De Bruyn had protested against being added to the playing 11 to play in the final. After his shoulder operation, de Bruyn had not taken part in any 4-day match for the Titans. He didn’t want to be the player who swoops in because of their reputation. The coaches assured him that he was in because he was a top player and had valuable experience that the team needed. The team-first mantra resonates with de Bruyn.
Before his shoulder injury, de Bruyn was searching for something, searching (if you will) for his groove, he was on the hunt for that single innings that would turn things around for him, but he couldn’t find it. He grew frustrated with himself and slipped into an abyss.
Somewhere along the line cricket had become a job for de Bruyn, something he had to do and not something he wanted to do. In his haste to meet KPIs that would elevate his game, he had rushed through the process. He had forgotten that he loved to bat and became obsessed with scoring runs. He turned into a bataholic who watched himself in the hotel room mirror shadow-batting and dreamt of getting the handle in his hands during sleep and naps.
Throughout his career, he had been invincible and now he had been proven to be a mere mortal. De Bruyn had never failed on the level he had failed with during his time with the Proteas before, especially not so early after joining a team. The insecurity and self-doubt he developed after that failure created a barrier in his career and his poor run persisted into his First Class career.

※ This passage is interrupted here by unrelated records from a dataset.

Laboratory data

compound	electron mobility (lab-measured) [cm²/(V s)]
ZnO (film, 5.6e+19 carriers per cm³, Ga-doped 6.8 at%, epitaxial, 90 nm thick, Hall, 4.2 K)	18
Bi2Te3 (film, 6.5e+19 carriers per cm³, n-type, in film plane, mixed (00l) + (110) orientation, 298 K)	74
GaAs (4.8e+07 carriers per cm³, undoped semi-insulating LEC, Hall)	6866
Si (in high-purity p-type, drift, 300 K)	1350
GaAs (film, 1.4e+13 carriers per cm³, undoped n-type epitaxial layer, 5 kG, Hall, 300 K)	9000
CdTe (approximate)	1000
PbS (high purity, 300 K)	575
InAs (film, high-purity VPE film about 20 um thick, Hall, 77 K)	180000
ZnO (film, 1.5e+19 carriers per cm³, n-type, Li-implanted at 50 keV, annealed at 650 C, Hall, 298 K)	21
CdGeP2 (1e+15 carriers per cm³, n-type, approximate value)	100
GaAs (undoped semi-insulating, approximate value)	7000
HgI2 (polycrystal, PVD layer, drift)	88
Cd0.18Hg0.82Te (film, 1.2e+15 carriers per cm³, n-type, as-grown by MBE at 180 C, Hall, 77 K)	185000
MnO (Hall, 1273 K)	11.3
ZnO (film, 3e+16 carriers per cm³, n-type, RF sputtered on glass, grain-boundary limited, 298 K)	2
CdS (P63mc, wurtzite, 300 K)	350
InP (pulled, est. impurities 1e17 cm-3, 77 K)	5000
In0.53Ga0.47As (film, 1.5e+17 carriers per cm³, undoped n-type LPE layer, Hall, 300 K)	3413
Al0.75Ga0.25N (film, 9.5e+18 carriers per cm³, n-type, Si-doped)	21.1
Bi2Te3 (maximum reported value, 298 K)	1140
SnO2 (film, 5e+20 carriers per cm³, F-doped, spray pyrolysis, carrier density approximate)	23
SiC (P63mc, 4H, low doping, below 1e15 cm-3)	1140
Bi2Se1.5Te1.5 (1.2e+19 carriers per cm³, zone-melted bulk, 298 K)	230
SiC (P63mc, 1e+16 carriers per cm³, 6H, carriers is donor doping density, along c)	60
GaN (film, n-type, implanted with 1e15 cm-2 Be, annealed at 1100 C in N2, Hall, 298 K)	98
Se (amorphous, film, drift, 298 K)	0.007
GaAs (1e+17 carriers per cm³, n-type, donor density 1e17 cm-3)	4000
AgInSe2 (approximate, 298 K)	200
AgInSe2 (n-type)	750
ZnO (1e+17 carriers per cm³, n-type, undoped, as-grown from gas phase, 298 K)	205
Si (few impurities, approximate, 298 K)	1400
ZnP2 (β, monoclinic)	3.5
Experimental results

[experimental] FeMoO4: melting point = 1070 °C
[experimental] Fe2B (I4/mcm, CuAl2 type): melting point = 1400 °C
[experimental] CaSiO3 (α): melting point = 1540 °C
[experimental] I: melting point = 113 °C
[experimental] Sn4As3: melting point = 605 °C
[experimental] LuCl3: melting point = 904 °C
[experimental] Ti8Al22Fe3 (Pm-3m, T3, Cu3Au type, congruent, approximate composition): melting point = 1330 °C
[experimental] MgAl2O4: melting point = 2140 °C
Values from experiment

According to lab measurements, Y3Co11B4 (mean moment per Co atom, 4.2 K) has a saturation moment per atom of 0.244 μB.
In the laboratory, Gd2Ni17 (corrected for about 2% nickel impurity) shows a saturation moment per atom of 0.463 μB.
According to lab measurements, TbCo3B2 (in 15 T field, 4.2 K) has a saturation moment per atom of 0.898 μB.
According to lab measurements, UGaCo (P-62m, Fe2P type, spontaneous magnetization, easy axis, along c, 4.2 K) has a saturation moment per atom of 0.187 μB.
In the laboratory, NiFe2O4 (Fd-3m, inverse spinel, 0 K) shows a saturation moment per atom of 0.314 μB.
In the laboratory, Y2Ni17 shows a saturation moment per atom of 0.26 μB.
In the laboratory, GdCo4B shows a saturation moment per atom of 0.567 μB.
In the laboratory, Li(Fe0.6Al0.4)5O8 (spinel, 0 K) shows a saturation moment per atom of 0.0186 μB.
According to lab measurements, LaMn2Ge2 (I4/mmm, powder, ThCr2Si2 type, at 20 kOe, 4.2 K) has a saturation moment per atom of 0.6 μB.
In the laboratory, CoS2 (Pa-3, pyrite) shows a saturation moment per atom of 0.28 μB.
In the laboratory, Co2CrAl (Fm-3m, polycrystal, L2_1, annealed 1100 K, 24 h) shows a saturation moment per atom of 0.725 μB.
According to lab measurements, PrCo4B (P6/mmm) has a saturation moment per atom of 0.728 μB.
In the laboratory, CoTiSn (F-43m, C1_b half-Heusler) shows a saturation moment per atom of 0.119 μB.
According to lab measurements, Fe2MnAl (L21, spontaneous magnetisation at 4.2 or 5 K) has a saturation moment per atom of 0.395 μB.
According to lab measurements, Fe (Im-3m, film, bcc, 5.5 monolayers on Ag(001), Ag/Au capped, 4 K) has a saturation moment per atom of 2.58 μB.
According to lab measurements, Ni97Cr2C1 has a saturation moment per atom of 0.462 μB.
In the laboratory, Ni shows a saturation moment per atom of 0.615 μB.
In the laboratory, Co (hexagonal, 4.2 K) shows a saturation moment per atom of 1.72 μB.
According to lab measurements, Nd(Co0.89Fe0.11)9Si2 (I41/amd, polycrystal, BaCd11-derived tetragonal, 300 K) has a saturation moment per atom of 0.748 μB.
In the laboratory, MgFe2O4 (spinel, quenched from high temperature) shows a saturation moment per atom of 0.319 μB.
In the laboratory, GdIr2 (Fd-3m, MgCu2 type, 0 K) shows a saturation moment per atom of 2.3 μB.
In the laboratory, LuFe2 shows a saturation moment per atom of 0.967 μB.
According to lab measurements, Pt2F6 (R-3, LiSbF6 type, 4.2 K) has a saturation moment per atom of 0.2 μB.
According to lab measurements, Fe4N (γ' antiperovskite) has a saturation moment per atom of 1.77 μB.
According to lab measurements, Y2Ni17 has a saturation moment per atom of 0.242 μB.
According to lab measurements, Ni0.7Fe2.3O4 (Fd-3m, spinel, 10 K) has a saturation moment per atom of 0.4026 μB.
In the laboratory, Fe0.894V0.106 (extrapolated to 0 K) shows a saturation moment per atom of 1.91 μB.
In the laboratory, YCo2 (amorphous, per Co atom, extrapolated to 0 K, 0 K) shows a saturation moment per atom of 1.07 μB.
In the laboratory, Co2CrAl (film, Heusler, epitaxial film) shows a saturation moment per atom of 0.325 μB.
According to lab measurements, SmFeNi3B (in 8 to 8.5 T, 4.2 K) has a saturation moment per atom of 0.333 μB.
According to lab measurements, TbCo3B2 (at 6 T, 5 K) has a saturation moment per atom of 1.03 μB.
According to lab measurements, Ni0.9812Mo0.0188 (extrapolated to 0 K, 0 K) has a saturation moment per atom of 0.51 μB.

Experimental results

Experiments find that Pr0.8Ca0.2VO3 (low temperature, for V) has an ordered moment of 0.85 μB.
Experiment gives HoMn2O5 (Mn3+ site, helical order, for Mn, 1.5 K) an ordered moment of 3.38 μB.
Experiments find that NiS (P63/mmc, NiAs type, approximate, low-temperature phase below 260 K, for Ni) has an ordered moment of 1.7 μB.
Experiments find that FeSO4 (Cmcm, orthorhombic, for Fe, 4.2 K) has an ordered moment of 4.1 μB.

Band gap
- Mg3Sb1.1Bi0.9: 0.24 eV
- magnesium germanium phosphide: 2.0 eV
- Hg3Mg5: 0 eV
- LaMg2: 0 eV
- BaFMgBi: 0.9 eV
- MgEr2S4: 2.38 eV
- magnesium difluoride (MgF2): 12.2 eV
- Cu2MgSiS4: 3.2 eV
- magnesium molybdate (MgMoO4): 4.97 eV
- magnesium telluride: 3.5 eV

Gap
- YNiBC: 0 eV
- CsGeB3O7: 5.76 eV
- BaZnBO3F: 5.56 eV
- BaHgGeSe4: 2.49 eV
- BaRu2As2: 0 eV
- Ba0.4Sr0.6Nb2O6: 3.35 eV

Reported measurements

composition	Young's modulus (experimental) [GPa]
UO2 (ceramic, extrapolated to zero porosity, 298 K)	225
TiB2 (ceramic, 3.5 um grains, density 4.37 g/cm3, 0.8 wt% Ni)	517
TiO2 (density 4100 kg/m3, read from graph)	254.5
Ni (polycrystal, 99.95% purity, annealed, 298 K)	207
| Crystal | E_g (eV) |
|---|---|
| NdVO₄ (zircon) | 3.72 |
| V₃O₅ | 0.62 |
| VOCl | 2.0 |
| ScV0.4P0.6O4 | 3.61 |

compound & method & unit cell \\
\hline
Ba3P4 (Fdd2) & experiment & a = 14.851 Å, b = 18.236 Å, c = 6.15 Å, 29.74 Å³ per atom \\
PdTe
Band-gap energy: 0 eV

Bi2Te2.1Se0.9
Band-gap energy: 0.33 eV

Ge30P16Te8
Band-gap energy: 0.62 eV

Sn1.03Te
Band-gap energy: 0.21 eV

Cd0.2595Hg0.7405Te
Band-gap energy: 0.16 eV

Cs2Cd3Te4
Band-gap energy: 2.45 eV

ThS
Band-gap energy: 0 eV

K3Cu3Th2S7
Band-gap energy: 2.49 eV

CuTh2
Band-gap energy: 0 eV

Th3Al2
Band-gap energy: 0 eV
compound & method & formation enthalpy [kJ/mol] \\
\hline
K2CO3 (298 K) & experiment & -1150 \\
Al2Si2O5(OH)4 (kaolinite, 298 K) & experiment & -4133 \\
BeSO4(H2O)4 (298 K) & experiment & -2412 \\
LiNO3(H2O)3 (298 K) & experiment & -1375 \\
Sm2O3 (B-type monoclinic) & experiment & -1815.4 \\
PtBr4 (orthorhombic) & experiment & -159 \\
Ca2SiO4 (larnite, 298 K) & experiment & -2319.6 \\
V2O5 (orthorhombic, 298 K) & experiment & -1551 \\
TiS2 (298 K) & experiment & -407.1 \\
KBr (cubic, 298 K) & experiment & -393.6 \\
Sb4O6 (298 K) & experiment & -1490 \\
TaB2 & experiment & -197 \\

Values from experiment

- BaF2 (Fm-3m): Piezo-optic constant q44 at 1.15 um: the change in inverse optical permittivity (1/n^2) along a [111] uniaxial stress minus that across it, per unit stress, tension positive. Positive means that tension along [111] lowers the index along the axis relative to the transverse one: n_par - n_perp = -(n^3/2) q44 stress: value (experimental) 0.95 1e-12 Pa^-1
Values from experiment

Rh (Fm-3m, fcc, 293 K) | lab-measured | heat capacity 25 J/(mol K)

Laboratory data

Experiments find that Zn (hcp) has a Young's modulus of 92 GPa.

Experiment gives CrN (film) a Young's modulus of 272 GPa.

Experiment gives Sr a Young's modulus of 15.7 GPa.

Experiments find that Al (film, evaporated film) has a Young's modulus of 69 GPa.

Experiment gives Be a Young's modulus of 299 GPa.

Experiments find that Au5Sn has a Young's modulus of 62 GPa.

Experiments find that Pb (rolled, approximate value) has a Young's modulus of 16 GPa.

Experiments find that BaTiO3 (ceramic, 1/s33 at constant field, poled, 5.55 g/cm3, along poling axis) has a Young's modulus of 119 GPa.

As measured, Al (99.99% purity) is found to have a melting point of 660.1 °C.

Sc2O3 (Cr-doped) was studied experimentally, and its melting point equals 2400 °C.

As measured, InSb (cubic) is found to have a melting point of 524 °C.

As measured, YB12 (incongruent, peritectic) is found to have a melting point of 2200 °C.

As measured, Mg2Sn (Fm-3m, anti-CaF2 type) is found to have a melting point of 773 °C.

Gd3Ga5O12 (garnet, congruent, approximate) was studied experimentally, and its melting point equals 1750 °C.

As measured, ClF4Sb4F21 (congruent) is found to have a melting point of 62 °C.

As measured, AgGaSiSe4 (orthorhombic, congruent) is found to have a melting point of 759 °C.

Ga0.25Al0.75As
Band gap: 2.0 eV

rhodium diarsenide (RhAs2)
Band gap: 1.15 eV

PrZnAsO
Band gap: 1.9 eV

Ba2As2Se5
Band gap: 1.45 eV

Laboratory data

composition	monoclinic angle β (lab-measured) [°]
K6Mo5O10(O2)8(H2O)5 (P21/n setting, 298 K)	92.44
Na3AgSnSe4 (monoclinic)	104.11
V3O5 (high-temperature phase, just above the structural transition, 428 K)	109.3
MnEr4S7 (monoclinic, Y5S7 type)	105.31
Yb2Si2O7 (powder, type C (monoclinic))	101.84
KFe(SO4)2 (yavapaite)	94.9
SrSeO3 (monoclinic)	106.65
OsPS (arsenopyrite type, 298 K)	110.9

His mind was wrapped up in the past, grappling with his failure so much so that de Bruyn retreated into his shell and started batting within himself.
Often a player can’t identify why things are not going well. For many, the go-to solution is working on technique when the issue could be a niggling injury, mental fatigue, family issues, bad press and social media, poor workload management and complacency, among other things. It could also be a combination of two or more issues.

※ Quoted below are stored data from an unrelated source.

Bandgap
- Ba1.9Eu0.1MgSi2O7: 6.89 eV
- MnAs: 0 eV
- Mn2CoGa: 0 eV
- Mn3AlN: 0 eV
- MnF2: 9.0 eV
- DyMn2O5: 1.78 eV
- MnCd4Te5: 1.72 eV
- MnGeN2: 2.5 eV
- YMnO3: 1.28 eV
- MnP4 (C2/c): 0.28 eV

Experimental results

| composition | quadrupole splitting [mm/s], experimental |
|---|---|
| Gd2Fe14B (8j1 site, for Fe, 85 K) | 0.32 |
| Fe9(PO4)O8 (Fe(2) octahedral Fe(III), fit model II, for Fe, 292 K) | 0.04 |
| YSr2Cu2.9Fe0.1O7 (doublet I, square-planar Cu(1) site; oxygen content nominal, for Fe, 298 K) | 1.75 |
| FeS2 (Pa-3, powder, pyrite, mineral in coal, gamma-irradiated 284 Gy, for Fe, 90 K) | 0.62 |
| Fe2TiO4 (spinel, Fe2+, sites not distinguished, for Fe, 298 K) | 1.91 |
| Ag2SnTe3 (for Te) | 2.5 |
| Zn0.97Fe0.03O (P63mc, powder, zincite, as-milled, nominal composition, for Fe, 298 K) | 0.66 |
| FeCO3 (for Fe, 298 K) | 1.79 |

Pb3(PS4)Br3 (monoclinic) by measurement -> monoclinic angle β 111.02 °
CaMnAl4(SiO3OH)(PO4)3(OH)4 (attakolite) by measurement -> monoclinic angle β 113.8 °
As2Se3 (monoclinic) by measurement -> monoclinic angle β 90.5 °
TlHgAs3S6 (simonite) by measurement -> monoclinic angle β 90.15 °
Li2MoTeO6 by measurement -> monoclinic angle β 94.742 °
Cu9Si10O29(H2O)11 (apachite) by measurement -> monoclinic angle β 90.42 °
As2O3 (claudetite) by measurement -> monoclinic angle β 93.9 °
NH4NdP4O12 by measurement -> monoclinic angle β 110.34 °
Na2CdGe2Se6 (monoclinic) by measurement -> monoclinic angle β 98.829 °
Zn3V2TeO10 (monoclinic) by measurement -> monoclinic angle β 98.653 °
Cu3In2(PO4)4 (monoclinic) by measurement -> monoclinic angle β 108.39 °
Ni50.6Mn28.8Ga20.6 (polycrystal, 7M martensite, as-spun fibre, 263 K) by measurement -> monoclinic angle β 93.4 °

How wide is the band gap in Rb2TiCu2S4? It's 2.19 eV. Cu1.1Al0.9Se1.9 (E_g = 2.61 eV) is a semiconductor. For Cu2PbSiS4, the band gap is around 1.69 eV. The band gap in CuRhO2 amounts to approximately 1.9 eV. Cu2.05Mn0.98Sn0.99Se4 possesses a band gap of 1.21 eV. Cu3Pt has no band gap: it is a metal.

Bi2Sr2CuO6 (I4/mmm, Bi2201) by measurement -> superconducting temperature 10 K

Bandgap
- Ga0.75In0.25Sb: 0.5 eV
- GaS: 2.5 eV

Experimental results

According to lab measurements, CuC5O2N3H5I (P21/c, 298 K) has a unit cell of 12.17 Å³ per atom.
According to lab measurements, C9H6O2S2 (P-1, 170 K) has a unit cell of 11.15 Å³ per atom.
According to lab measurements, Cs3Rh2Br9 (P63/mmc, powder, 295 K) has a unit cell of a = 7.462 Å, c = 18.637 Å.
According to lab measurements, LiBeP (P4/nmm) has a unit cell of a = 3.617 Å, c = 6.032 Å, 13.15 Å³ per atom.
In the laboratory, C11H34I7N3Pb2 (Cc, 293 K) shows a unit cell of 14.37 Å³ per atom.
According to lab measurements, BaPrMn2O6 (P4/mmm, powder, 295 K) has a unit cell of a = 3.903 Å, c = 7.755 Å.
According to lab measurements, KSnAs (P63mc, powder, 298 K) has a unit cell of a = 4.1 Å, c = 12.824 Å.
According to lab measurements, K9U6BiO24 (Pm-3m) has a unit cell of a = 8.631 Å, 16.07 Å³ per atom.
According to lab measurements, BaGa2SiSe6 (R3, 93 K) has a unit cell of a = 9.967 Å, c = 9.047 Å.
In the laboratory, Cs2LiScCl6 (R-3m) shows a unit cell of a = 7.296 Å, c = 35.989 Å, 27.66 Å³ per atom.
In the laboratory, Na3VSi4H2O12 (P-1) shows a unit cell of 11.95 Å³ per atom.
According to lab measurements, La5Re3CoO16 (P-1, powder) has a unit cell of c = 10.182 Å.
TiO2 (axis average (2a+c)/3, 299 to 943 K) by measurement -> linear thermal expansion coefficient 8.93 10⁻⁶/K
Pb (chemical lead, commercial purity, 291 to 373 K) by measurement -> linear thermal expansion coefficient 29.3 10⁻⁶/K
SiC (1273 K) by measurement -> linear thermal expansion coefficient 5.8 10⁻⁶/K
U (P42/mnm, beta, tetragonal, along c, 935 to 1045 K) by measurement -> linear thermal expansion coefficient 5.6 10⁻⁶/K
AlAs (F-43m, zincblende) by measurement -> linear thermal expansion coefficient 4.28 10⁻⁶/K
SrTiO3 (cubic) by measurement -> linear thermal expansion coefficient 9.4 10⁻⁶/K
Cd (in the basal plane, 293 to 373 K) by measurement -> linear thermal expansion coefficient 21.4 10⁻⁶/K
Ba0.4Sr0.6Co0.8Fe0.2O3 (oxygen-deficient (O3-delta), may include chemical expansion, 298 to 1123 K) by measurement -> linear thermal expansion coefficient 19.1 10⁻⁶/K
Mg2Al4Si5O18 (ceramic, cordierite, mean) by measurement -> linear thermal expansion coefficient 2 10⁻⁶/K
SiO2 (amorphous, 4 K) by measurement -> linear thermal expansion coefficient -0.019 10⁻⁶/K
Zr (P63/mmc, hcp, 293 K) by measurement -> linear thermal expansion coefficient 5.76 10⁻⁶/K
C (diamond) by measurement -> linear thermal expansion coefficient 1.2 10⁻⁶/K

Ta₃Al is metallic, so its bandgap is 0 eV. Ta₅Si₃ is a metal (Eg = 0 eV).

As de Bruyn’s confidence spiralled, Mandla Mashimbyi, Matthew Ruben and Richard das Neves formed a boy band. No, they didn’t. They did, however, become the trio that helped him rebuild his game and his confidence. Long chats were had, some that lasted well into the night. They spent hours grooving his technique and fitness. At team net sessions, de Bruyn was always the first to arrive. After his session, de Bruyn stuck around the nets.
“Theunis has a good eye for really small details,” says Richard das Neves. “He picks small technical things that a fellow batter might improve on.”

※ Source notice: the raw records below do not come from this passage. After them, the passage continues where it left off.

Laboratory data

compound & method & unit cell \\
\hline
AgI (F-43m, γ, zinc blende, 298 K) & experiment & a = 6.499 Å \\
PbTiO3 (perovskite, cubic or pseudocubic cell, 808 K) & experiment & a = 3.96 Å \\
CaZrO3 (GdFeO3-type perovskite, ambient conditions) & experiment & a = 5.591 Å, b = 5.761 Å, c = 8.017 Å \\
La0.25Na0.25K0.5Fe2As2 (I4/mmm, ThCr2Si2 type) & experiment & a = 3.85 Å, c = 13.21 Å \\
Fe2O3 (R-3c, powder, α) & experiment & a = 5.046 Å, c = 13.807 Å \\
Sm2Fe17N2.5 (R-3m, Th2Zn17 type) & experiment & a = 8.73 Å, c = 12.64 Å \\
NH4Cl (Fm-3m, rock salt, 523 K) & experiment & a = 6.547 Å \\
YNbO4 (β-fergusonite) & experiment & a = 7.037 Å, b = 10.945 Å, c = 5.298 Å \\
NbF4 (I4/mmm, SnF4 type) & experiment & a = 4.081 Å \\
In2Te3 (defect zinc blende) & experiment & a = 6.16 Å \\
Mg0.47Tl0.53 (Pm-3m, CsCl type) & experiment & a = 3.628 Å \\
HoBa2Cu3O6 (P4/mmm, oxygen-deficient perovskite, 298 K) & experiment & a = 3.865 Å, c = 11.824 Å \\
H1.7MoO3 & experiment & a = 3.77 Å, b = 13.967 Å, c = 4.055 Å \\
CsBr & experiment & a = 4.287 Å \\
WC0.82 (Fm-3m, β, fcc (B1)) & experiment & a = 4.215 Å \\
Zn3(AsO4)2(H2O)8 (köttigite) & experiment & b = 13.31 Å \\
NbZn3 (Pm-3m, powder, cubic, ordered Cu3Au-type arrangement) & experiment & a = 3.934 Å \\
Li7Pb2 (hexagonal) & experiment & a = 4.751 Å \\
ZrRh3 (Pm-3m, Cu3Au-type, zirconium-rich end of homogeneity range) & experiment & a = 3.928 Å \\
Ca10(PO4)6(OH)2 (powder, apatite) & experiment & a = 9.436 Å, c = 6.881 Å \\
CoGe2Tb2 (CoSc2Si2 type, B2/m setting, c unique, gamma 118.18 deg) & experiment & a = 10.569 Å, b = 10.209 Å, c = 4.212 Å \\
KDyP4O12 (α) & experiment & a = 7.23 Å, b = 8.35 Å, c = 7.91 Å \\
NaCaSr3Y(CO3)6(H2O)3 (donnayite-(Y)) & experiment & a = 9 Å, b = 8.999 Å, c = 6.793 Å \\
Ag3Ga (β, phase stable above 713 K) & experiment & a = 2.93 Å, c = 4.75 Å \\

Experimental results

[measured] BiVO4 (orthorhombic): unit cell = b = 5.05 Å, c = 12.004 Å
[measured] BF3 (γ, 142 K): unit cell = a = 4.779 Å, b = 14 Å, c = 7.43 Å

“If there is one thing he enjoys more than batting, it’s helping other batters improve,” Matthew Ruben adds. De Bruyn spent hours watching his teammates work on their batting, offering tips to anyone willing to take in his feedback.
In the run-up to the 4-day final, things came together for de Bruyn. His technique solidified and he rediscovered his love for the game, a passion he had lost beneath a mountain of lofty expectations. For the first time in years, he felt the same sense of purpose he had felt when he was in Grade 7 after his Lazurus moment. The shoulder injury, helping others improve and the conversations and work with Mashimbyi, Ruben and das Neves helped de Bruyn regain perspective.
“When Roger Federer retired, there were a lot of interviews about him and he said he loved tennis, but he never ever in his wildest dreams dreamed of achieving what he achieved. He just wanted to play at Wimbledon,” says de Bruyn. “He didn't know that he's going to be the greatest tennis player of all time and he didn’t plan for that too. And that meant that he stayed in the present all the time and just enjoyed the whole journey, the good and the bad.”
Das Neves and Ruben were right, Theunis de Bruyn was back. He is solid in technique, trusts his instincts and is high in confidence. But he was also different. He was not the 24-year-old the Proteas selectors called up in 2017. The 30-year-old version lives in the present and his focus is on his love for cricket.